A conversation with a wave, video projection on quilted bojagi fabric
I started researching women's conditions in S. Korea during the residency at ACC when I got to know about the situation of women in multicultural marriages in S. Korea. I visited the multi-cultural marriage center in Gwangju neighborhood. The international marriages accounted for 8.3 percent of the total marriages in 2017. The greater part of international marriages is being made between the brides from Southeast Asia or China and the bachelors in rural farming communities. This phenomenon is largely due to Korean women’s unwillingness to marry rural farming bachelors. Meanwhile, international marriages produce not a few problems in rural farming communities, which are not ready to take in the racial mixture. Many immigrant brides and their children are suffering from racial discrimination and are confronting with economic, cultural, educational, and linguistic difficulties.
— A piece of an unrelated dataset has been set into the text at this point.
First-principles data

Crystal & Symmetry & Functional & me*[100] [m0] & c-axis electron effective mass [m0] & Electron effective mass along the b axis [m0] \\
\hline
Cs2InP & Amm2 & r2SCAN+rVV10 & 0.50 & 2.0 & 2.1 \\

The video installation ‘A conversation with a wave’ explores One’s emotional journey and discourse around the mapping of the travel/migration and interweaving of cultures. The video built a meta-narrative as a conversation of a woman with a wave mapping the imprints of cultural integration through time and places. Here, I worked with a traditional Seungmu dancer to explore the emotional variations during a conversation with a stranger. The sudden appearance and the long journey of a wave resonate as a metaphor to the migratory situation of the international brides in Korea. The projection on layers of semitransparent delicate fabrics is used to depict one’s emotional fragility in the transitory phase.